Although Chuck Schumer has indicated that measures to address climate change and renewable energy must be included in a 2019 infrastructure package, as of December 2018, articles describing his position referred to it as “green infrastructure” rather than as a Green New Deal.[53][54]
An article in the Intercept characterizes a Green New Deal more broadly, as economic planning and industrial policy measures which would enable mobilization for the environment, similar to the economic mobilization for World War II, and similar to the internal planning of large corporations. The article quotes an expert who states that imposing jail terms for failure to meet emissions targets “may sound aggressive by today’s standards, but [it] has been par for the course at other points in American history when the country has faced existential threats.”[55]

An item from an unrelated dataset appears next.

According to ωB97M-V//r2SCAN+rVV10, the reaction Hf(hfac)* + F* + Hhfac(g) → Hf(hfac)2* + HF(g) at a top Hf atom (originally bonded to 5 F and 1 O) on amorphous HfO$_{2}$ (6.7 F nm⁻²) (cell area 1.19 nm²) (remark: not checked against measurements; a state may be metastable; crowded by its periodic images; one patch of a glass that a learned potential made; the surface is metastable, as it has a lower form) has a reaction energy of the ligand uptake step of -0.24 eV. According to rev-vdW-DF2//r2SCAN+rVV10, the reaction Al* + F* + SiH4(g) → AlH* + SiH3F(g) at the added Al atom (originally bonded to 5 F) on α-AlF3(01-12) with one added AlF3 unit (1.92 nm² cell) (remark: not checked against measurements) has a reaction energy of the ligand uptake step of 0.51 eV. According to rev-vdW-DF2//r2SCAN+rVV10, the reaction Al(acac)* + Hacac(g) → Al(acac)2* + H* (on O) at a top Al atom (originally bonded to 3 O) on bare amorphous Al2O3 (1.11 nm² cell) (remark: not checked against measurements; a state may be metastable; one patch of a glass that a learned potential made) has a reaction energy of the ligand uptake step of -1.64 eV. According to HSE06-D3(BJ)//r2SCAN+rVV10, the reaction Y(acac)* + F* + Sn(acac)2(g) → Y(acac)2* + SnF(acac)(g) at a top Y atom (originally bonded to 3 O and 3 F) on F-terminated bixbyite Y$_{2}$O$_{3}$(111) (3.1 F nm⁻²) (cell area 1.94 nm²) (remark: not checked against measurements; a state may be metastable) has a reaction energy of the ligand uptake step of -0.18 eV. According to RPBE//r2SCAN+rVV10, the reaction Zr(NMe2)3* + F* + Ga(NMe2)3(g) → Zr(NMe2)4* + GaF(NMe2)2(g) at a top Zr atom (originally bonded to already come out onto the surface, 6.4 Å from its site, and has 6 F) on fluorinated monoclinic ZrO2(-111), with 18.0 F per nm² (in a rebuilt form of the surface, 1.33 nm² cell) (remark: not checked against measurements; a state may be metastable; includes a rearrangement of the surface; the surface has many rebuilt forms, and lower ones may exist; the surface is metastable, as it has a lower form) has a reaction energy of the ligand uptake step of 1.90 eV. According to HSE06-D3(BJ)//r2SCAN+rVV10, the reaction Zn(hfac)* + F* + Hhfac(g) → Zn(hfac)2* + HF(g) at a top Zn atom (originally bonded to 4 F and 1 O) on surface-fluorinated wurtzite ZnO(10$\bar{1}$0), θ(F) = 11.9 nm⁻² (cell area 1.34 nm²) (remark: not checked against measurements; the surface is metastable, as it has a lower form) has a reaction energy of the ligand uptake step of -0.47 eV. According to RPBE//r2SCAN+rVV10, the reaction Al(NMe2)2* + F* + Ga(NMe2)3(g) → Al(NMe2)3* + GaF(NMe2)2(g) at a top Al atom (originally bonded to 4 F and 2 O) on AlOF in the amorphous phase (1.39 nm² supercell with the surface rebuilt) (remark: not checked against measurements; a state may be metastable; one site of one small amorphous model) has a reaction energy of the ligand uptake step of 3.28 eV. According to rev-vdW-DF2//r2SCAN+rVV10, the reaction Ni(NMe2)* + Cl* + HNMe2(g) → Ni(NMe2)2* + HCl(g) at a top Ni atom (originally bonded to 5 Cl) on NiCl$_{2}$ (10$\bar{1}$4) (cell area 1.44 nm²) (remark: not checked against measurements; its electronic state is in doubt) has a reaction energy of the ligand uptake step of 0.64 eV. At the HSE06-D3(BJ)//r2SCAN+rVV10 level, the reaction Sc(NH3)* + NH3(g) → Sc(NH3)2* at a top Sc atom (originally bonded to 5 F) on fivefold site of ScF$_{3}$(100) (cell area 1.62 nm²) (remark: not checked against measurements; a state may be metastable) shows a reaction energy of the ligand uptake step of -0.48 eV. According to ωB97M-V//r2SCAN+rVV10, the reaction Sn(hfac)3* + F* + Hhfac(g) → Sn(hfac)4* + HF(g) at a top Sn atom (originally bonded to 5 O and 1 F) on fluorine-terminated rutile SnO$_{2}$(110) at 9.3 F nm⁻² (cell area 1.29 nm²) (remark: not checked against measurements; a state may be metastable; crowded by its periodic images; sensitive to the slab's thickness; the last uptake includes an O atom's return to its site) has a reaction energy of the ligand uptake step of 1.53 eV. According to ωB97M-V//r2SCAN+rVV10, the reaction Mg* + en(g) → Mg(en)* (en = ethylenediamine) at a top Mg atom (originally bonded to 5 Cl) on MgCl$_{2}$ (10$\bar{1}$4) (cell area 1.56 nm²) (remark: not checked against measurements) has a reaction energy of the ligand uptake step of -1.99 eV. At the HSE06-D3(BJ)//r2SCAN+rVV10 level, the reaction Zr* + F* + C2H6(g) → Zr(C2H5)* + HF(g) at the added Zr atom (originally bonded to 6 F) on β-ZrF$_{4}$(100) plus one ZrF$_{4}$ formula unit (cell area 1.54 nm²) (remark: not checked against measurements) shows a reaction energy of the ligand uptake step of 1.95 eV. At the ωB97M-V//r2SCAN+rVV10 level, the reaction Zn* + F* + H2(g) → ZnH* + HF(g) at a top Zn atom (originally bonded to 5 F) on ZnF$_{2}$ (110) (cell area 1.65 nm²) (remark: not checked against measurements; a state may be metastable) shows a reaction energy of the ligand uptake step of 1.33 eV. At the rev-vdW-DF2//r2SCAN+rVV10 level, the reaction In* + NH3(g) → In(NH3)* at a top In atom (originally bonded to 3 O and 3 F) on F-terminated bixbyite In$_{2}$O$_{3}$(111) (3.4 F nm⁻²) (cell area 1.78 nm²) (remark: not checked against measurements; a state may be metastable) shows a reaction energy of the ligand uptake step of -0.71 eV. At the r2SCAN+rVV10 level, the reaction Ga* + NMe3(g) → Ga(NMe3)* at a top Ga atom (originally bonded to 3 F and 2 O) on (010) surface of fluorinated β-Ga$_{2}$O$_{3}$, 11.6 F atoms/nm² (cell area 1.37 nm²) (remark: not checked against measurements; the surface is metastable, as it has a lower form) shows a reaction energy of the ligand uptake step of -1.92 eV. According to rev-vdW-DF2//r2SCAN+rVV10, the reaction Mo* + Hhfac(g) → Mo(hfac)* + 0.5 H2(g) at the added Mo atom (originally bonded to 4 Mo) on Mo(110) (one adatom) (cell area 1.75 nm²) (remark: not checked against measurements; a state may be metastable) has a reaction energy of the ligand uptake step of -3.37 eV.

A variety of programs could serve as models for implementation, such as the Civilian Conservation Corps of the original New Deal, a work relief program operating between 1933 to 1942 in the United States for unemployed, unmarried men.[56]
Existing programs training workers in green skills include a program called Roots of Success, founded in 2008 to bring low-income people into living wage professions. Funding for Roots of Success came from the $90 billion in green initiatives incorporated in the American Recovery and Reinvestment Act of 2009.[57]